Nielsen just released their annual estimate of linear TV channels tuned by TV homes, and the proportion is down to a little more than 7 percent. This represents a decline of about half in the past decade (15% in 2006).
This trend would have been more useful with an accompanying trend in the denominator, channels received. Doing a little digging on Google, I found that in 2006 Nielsen reported TV homes received 88 channels. In 2016, the average number was a little over 200, so for the sake of argument I’ll use 200.
Let’s Do the Math
Not surprising for those in the know, this means that the average number of linear channels tuned has remained relatively constant. It was roughly 13 channels in 2006, compared with 15 in 2017. Neither the doubling of linear channels available, nor the massive increase in streaming options since 2006 (not accounted for here at all), seems to have had much impact on this average tuned number.

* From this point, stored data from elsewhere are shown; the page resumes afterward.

First-principles data

Formula & System & Theory & Remark & Result \\
\hline
monoclinic HfO2 & Ti(Hf)–C(O) center, charge +4, at a 3-fold site of O, C1 symmetry, local vibrational mode: the 3rd highest of 3 & r²SCAN & may lie within the host's longitudinal optical band & mode kinetic energy fraction on O at 1.34 Å from the defect's C 0.43; mode kinetic energy fraction on O at 1.29 Å from the defect's C 0.39; proportion of the vibrational mode's kinetic energy localised on the carbon of the defect 0.12 \\
Si-terminated C54 TiSi2(010) with 16.0 O atoms per nm², deposited at random and annealed & mean of 2 samples, cut with its top layer 0.72 Å above the next (Ti) layer, 163 Å² surface cell, with a the shortest axis and c the longest & r²SCAN & the bare face reconstructs in this cell & d_Si-O (mean, added atom–substrate bonds) 1.69 Å; d_Ti-O (mean, added atom–substrate bonds) 1.95 Å \\
2,2,6,6-tetramethyl-3,5-heptanedione (enol) adsorbed on hydroxylated monoclinic ZrO2(-111), with 4.5 bridging OH per nm² & 0.56 intact molecules per nm² & r2SCAN+rVV10 & at best metastable, as a reacted form is lower in r2SCAN+rVV10 & closest bonding distance of adsorbate O to surface Zr 2.38 Å; largest change in O–H bond distance upon adsorption -0.024 Å; maximum adsorption-induced C–C bond length change -0.010 Å; largest change in C–O bond distance upon adsorption 0.010 Å \\
Al3Sc & open [11-2] step on the (111) surface, L12 structure, unreconstructed, one layer high, from the vicinal (132) surface with terraces 5.8 Å wide, second lowest-energy edge termination in PBEsol at midway chemical potentials, whose least coordinated atom is Al with 6 neighbours, with 0.33 fewer Sc atoms per period than the crystal and its terraces would have, mean over the Al atoms with 11 neighbours within 3.46 Å & GGA-PBEsol & - & atomic shift from the bulk-truncated position perpendicular to the vicinal plane (positive toward the vacuum) 0.10 Å; mean bond-length relaxation (d − d_bulk)/d_bulk 0.1 % \\
indium gallium oxide (amorphous, 1 In per 2 Ga) & O atom (bonded to 1 In and 2 Ga at 1.85 to 2.17 Å), melt-quench model no. 1, without defects & r2SCAN with semicore states & such values missed their lab check; a learned potential made the glass & ¹⁷O QCC (C_Q) 6.18 MHz \\
non-crystalline SiO2 with 1 mol of OH per 6 mol of Si (simulation cell Si36O75H6) & one H2O molecule, single-cell bottleneck in a ring containing 7 silicon and 7 oxygen atoms, center-to-nearest-atom distance 2.04 Å in the pristine glass, closest approach 1.97 Å between H and O, evaluated at the transition state & r2SCAN+rVV10 & the glass is a bond-switching model & harmonic wavenumber ν̃ of the highest-frequency guest mode in a rigid glass matrix 3850 cm⁻¹; 2nd largest harmonic wavenumber of the guest species with the host immobilized 3750 cm⁻¹; 3rd highest harmonic vibrational wavenumber of the guest in the rigid glass 1620 cm⁻¹; 4th highest harmonic normal-mode frequency of the gas species with the glass network fixed 500 cm⁻¹; 5th highest harmonic normal-mode frequency of the gas species with the glass network fixed 370 cm⁻¹; 6th highest harmonic normal-mode frequency of the gas species with the glass network fixed 310 cm⁻¹ \\
amorphous Al2O3 film surface with an areal OH density of 7.2/nm² & MoCl5 adsorbed on a full inhibitor layer of CF3C2H4SH (bound by CF3C2H4SH + OH* → C3H4SF3* + H2O; 2.7 per nm²), 1.11 nm² of surface per supercell & r2SCAN+rVV10 & not checked against measurements; one patch of a glass that a learned potential made; the slab has a lower form & molecular adsorption energy, E(surface + molecule) − E(surface) − E(molecule) -1.85 eV \\
indium gallium oxide (amorphous, 1 In per 5 Ga) & O atom (bonded to 3 Ga at 1.83 to 1.90 Å), melt-quench model no. 2, without defects & r²SCAN & such values missed their lab check; a learned potential made the glass & ¹⁷O QCC (C_Q) 5.65 MHz; quadrupolar asymmetry 0.35 \\
bare Ru(0001) & reaction [C6H17N2Si]* + Ru(chd)(CO)3 → [C6H17N2Si]Ru(chd)(CO)2* + CO (Ru(chd)(CO)3 = tricarbonyl(1,3-cyclohexadiene)ruthenium) at a full inhibitor layer of bis(dimethylamino)dimethylsilane (bound by SiMe2(NMe2)2 → SiC6H17N2* + ½ H2; 1.9 per nm²), 1.57 nm² cell & optB88-vdW//r2SCAN+rVV10 & not checked against measurements; a spectator ligand has slipped on or left its metal; from a constrained structure, not a true saddle; the true top may be higher & ETS relative to the separated reactants 1.19 eV; surface reaction barrier starting from the adsorbed state 1.90 eV \\
W(CO)6 adsorbed on bare TiN(100) & coverage 0.86 per nm², intact & r2SCAN+rVV10 & - & closest bonding distance of adsorbate O to surface Ti 2.10 Å; closest bonding distance of adsorbate C to surface Ti 2.13 Å; largest change in W–C bond distance upon adsorption 0.182 Å; largest change in C–O bond distance upon adsorption 0.096 Å \\
AlN(0001) with 0.75 ML NH2 + 0.25 ML NH3 on the surface Al atoms & reaction N-H* + MoOF4 → N-MoF4(OH)*, 1.00 nm² of surface per supercell & HSE06-D3(BJ)//r2SCAN+rVV10 & r2SCAN+rVV10 missed its lab check on barriers; a lower path may exist; other bonds change too; the polar slab has an unscreened field & ETS relative to the separated reactants -0.40 eV \\
gas-phase reaction MoOBr2 → MoBr2 + O & - & a collision-limit estimate on ωB97M-V//PBE0-D3(BJ) with Lindemann falloff & not checked against measurements & decadic logarithm of the maximum rate coefficient in s⁻¹ at 300 °C in 100 Pa of N2 -42.8 \\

No doubt some will jump on Nielsen’s report as justification for moving to an “a la carte” pay TV subscription system or evidence of how pay TV offerings don’t address consumer wants. There is certainly an argument to be made that today’s TV network groups put out too many channels, in an attempt akin to CPG companies grabbing as much shelf space as they can command. But does the seemingly low proportion of channels viewed really mean consumers aren’t being served?
Let’s look at other subscribed media. Satellite radio? About five channels of the 100+ channels on SiriusXM take up 90% of my listening time. Newspaper? I might fully read one article per section. Magazines? This varies a lot. I read almost all of The Economist every week, but maybe one article out of the 25 in each month’s Road & Track; other magazines fall somewhere in between. SVOD services? I watch only a handful of their original series. While this is anecdotal, it is reasonable to assume most subscribers fully consume only a small portion of the content available.
Are Subscriptions Socialized Media?
The point here is that almost every medium that relies on a subscription model offers far more content than any one of its users either want or have time to consume. This bundling is a sort of social contract with your other subscribers – you each are subsidizing the other so that in total the overall costs are lower for everyone to get the content in which they are interested.
So the next time someone pulls out this share of TV channels in an argument, I’m going to ask what proportion of the 700 original Netflix series and movies produced in 2018 they watched. I’m guessing it’s not more than seven percent either.